How is it that two Jewish boys, Joel and Ethan Coen, are making the most Christian themed movies of the decade? Their Oscar winning “No Country For Old Men” was a manifesto about evil, our role in fighting it, and God’s part in the whole affair. “A Serious Man,” a movie equally about being a Midwestern Jew in the 1970s and the questions we ask of God, drew on the Biblical Book of Job, a common Jewish and Christian heritage. Their new offering “True Grit” is less intense than either previous movie, but still happens within a framework of 1880s Western frontier mores and within the time’s unique brand of Christian thought.
The movie opens with a quote from the Book of Proverbs, “The wicked flee when no man pursueth.” The quote goes on in the Bible, but not in the film, to say “but the righteous are as bold as a lion.” This quotation defines the character of Mattie Ross. “You have to pay for everything in this life,” she says, “there is nothing free, except the grace of God.”
Mattie, more composed and iron-willed at fourteen than many at forty, comes to a rugged Western town to see to the affairs of her murdered father. She ships his body home, arranges for the sale or return of his property, and checks on the price of his cotton. For Mattie, however, the matter isn’t settled until she sees his murderer hang. He must pay for what he has done.
The man, a desperado named Tom Chaney (Josh Brolin) is rumored to have fled into the Indian Territory and joined with a band of outlaws there. Mattie tracks down a US Marshall, a drunken, slovenly agent of the law with a reputation for shooting first and asking questions later. His name is Rooster Cogburn (Jeff Bridges) and he doesn’t believe in “religion, fairy tales, or stories about money,” but when the girl produces some greenbacks, he agrees to take on her case.

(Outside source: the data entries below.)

Approximate values from a learned model for known or invented materials

| Formula | Symmetry | Case | Theory | Remark | Result |
|---|---|---|---|---|---|
| Pt6Sc5Zr | Cmmm | - | ML-DFT-r2SCAN | - | formation energy -1.25 eV atom⁻¹ |
| Ba2O8Se3 | P-1 | - | ML-DFT-HSE06 | - | estimated E_gap 4.91 eV |
| La2CaO4 | Cmce | Ca migration by the vacancy mechanism, charge: 2, path: the easiest | ML-HSE06 on a learned potential's paths | - | diffusion energy barrier 1.63 eV |
| KNb3Ni8Sn5Sr2 | Pmmm | - | ML-DFT-r2SCAN | - | rigidity modulus 27.4 GPa |
| CuF9PbSb | P21/c | - | ML-DFT-r2SCAN | - | estimated E_gap 1.58 eV |
| BaNiCu2O4 | Amm2 | - | ML-DFT-r2SCAN | - | hole eff. mass 1.94 m_e |
| amorphous Al54Mg41Hf5 oxide | - | - | ML-r2SCAN+rVV10 | a learned potential made the glass | per-atom formation energy -3.16 eV atom⁻¹ |
| Ce(111) bonded to anti-CdI2-structured Ta2C(0001) | - | - | ML-r2SCAN+rVV10 | this method failed a lab check | work of separation 3.55 J m-2 |
| Ge9Pd25 | P-3 | - | ML-DFT-r2SCAN | - | estimated E_gap 0.00 eV |
| AuIrO2 | R-3m | - | ML-DFT-r2SCAN | - | B0 200 GPa |
| indium vanadate | Cmcm | vanadium vacancy (Vac_V) | ML-DFT-HSE06 | further charges may be stable | ε(+1/0) − Ev 2.40 eV |
| tetragonal MnIr(101) deposited on tetragonal AcOCl(001) | - | - | ML-r2SCAN+rVV10 | this method failed a lab check | work of separation 0.70 J m-2 |
| a-In0.6Lu0.4O0.91N0.39/4H-SiC interface | - | - | ML-r2SCAN with hybrid band edges | a learned potential made the glass; this method failed a lab check | CBO (barrier for electrons) -1.80 eV |
| Ga5Ge2 | I4/mmm | - | ML-DFT-PBEsol | - | ρ(300 K) 14.9 uOhm cm |
| C5H9NO6S | P-1 | - | ML-DFT-r2SCAN | - | r2SCAN high-frequency relative permittivity 2.56 |
| AlAs0.6875P0.3125/In0.0625Ga0.9375As0.8125P0.1875 on GaAs(001) | - | - | ML-HSE06 with spin–orbit coupling | this method failed a lab check | ΔEv (AlAs0.6875P0.3125 relative to In0.0625Ga0.9375As0.8125P0.1875) -0.63 eV |
| O3Sn2Sr(010) slab | C2/c | from the bulk band edges | ML-DFT-r2SCAN | - | ionization energy 4.33 eV |
| PbSnO3/BiGaxIn1−xO3 (x = 0.5) heterojunction on a (001) Ba0.5Sr0.5ZrO3 substrate | - | - | an ML model of a dielectric-dependent hybrid with spin–orbit coupling | this method failed a lab check | ΔEc (BiGa0.5In0.5O3 relative to PbSnO3) 0.52 eV |
| Au11KSn20 | P-3m1 | - | ML-r2SCAN+rVV10, from the Fermi surface | - | ⟨ħω_p⟩ 3.89 eV |
| Ca5Si3/4H-SiC(0001) interface | - | - | ML-DFT-r2SCAN | - | interface energy 1.61 J m-2 |
| a-S34Sb27As26Ga13 | - | - | ML-r2SCAN+rVV10 | a learned potential made the glass | per-atom formation energy -0.20 eV atom⁻¹ |
| a-Se46As31Si23 | - | - | ML-r2SCAN with HSE06's shift | a learned potential made the glass; this method failed a lab check | estimated Eg (Tauc) 1.84 eV |
| hexagonal Hf(10-11) contact on cubic FeSi(100) | - | - | ML-r2SCAN+rVV10 with HSE06 band edges | this method failed a lab check | electron injection barrier 0.78 eV |
| Fe4LiN4 | P-43m | - | ML-DFT-r2SCAN | - | ρ(300 K) 68 uOhm cm |
| cubic pyrochlore calcium pyrotantalate | - | - | ML-HSE06 with spin-orbit coupling | - | estimated E_gap 3.55 eV |
| Tl2ZnCl4 | Pnma | (102) surface, from the bulk band edges | ML-r2SCAN+rVV10 | - | ionization energy 6.93 eV |
| cubic Si(100) with an orthorhombic BaCu2Se2(100) overlayer | - | - | ML-r2SCAN+rVV10 with HSE06 band edges | - | ΔEv (BaCu2Se2 relative to Si) -0.30 eV |
| AlAs1−xSbx (x = 0.25)/ZnSe1−xTex (x = 0.5) heterojunction on a (110) ZnTe substrate | - | - | ML-HSE06 with spin–orbit coupling | this method failed a lab check | ΔEv (AlAs0.75Sb0.25 relative to ZnSe0.5Te0.5) 0.37 eV |
| a-Se61Sb23Al9Te7 | - | - | ML-r2SCAN+rVV10 | a learned potential made the glass | per-atom formation energy -0.26 eV atom⁻¹ |
| Zr4Ni2Ga5 | P2/m | (001) surface | ML-DFT-r2SCAN | - | workfunction 4.22 eV |
| Ti(0001) on MoSi2(001) (molybdenum disilicide structure) | - | - | ML-r2SCAN+rVV10 | this method failed a lab check | work of separation 4.74 J m-2 |
| C16H10N4 | P-1 | - | ML-DFT-HSE06 | - | estimated E_gap 2.83 eV |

They have competition. A Texas Ranger LaBoeuf (Matt Damon) has been tracking Chaney since he killed a State Senator’s dog – and then the State Senator – in Texas. He’s a bit too proud of his Ranger badge and not about to let a little girl slow him down, but Mattie proves she’s determined to see the matter through. The three unlikely companions set out on the outlaws’ trail.
The Coen brothers are known for meticulously recreating not only the setting of a time period, but the language, feel, and general ethos of the time. When Mattie arrives in the painstakingly recreated frontier town, a hanging of three convicted men is underway. One weeps loudly for his sins, one remains apologetic. The third, an Indian, is not allowed to speak. Mattie spends her first night in the mortuary, not as horrible to her as it would be to us. Mortality surely was before the frontier people in a way it isn’t for us.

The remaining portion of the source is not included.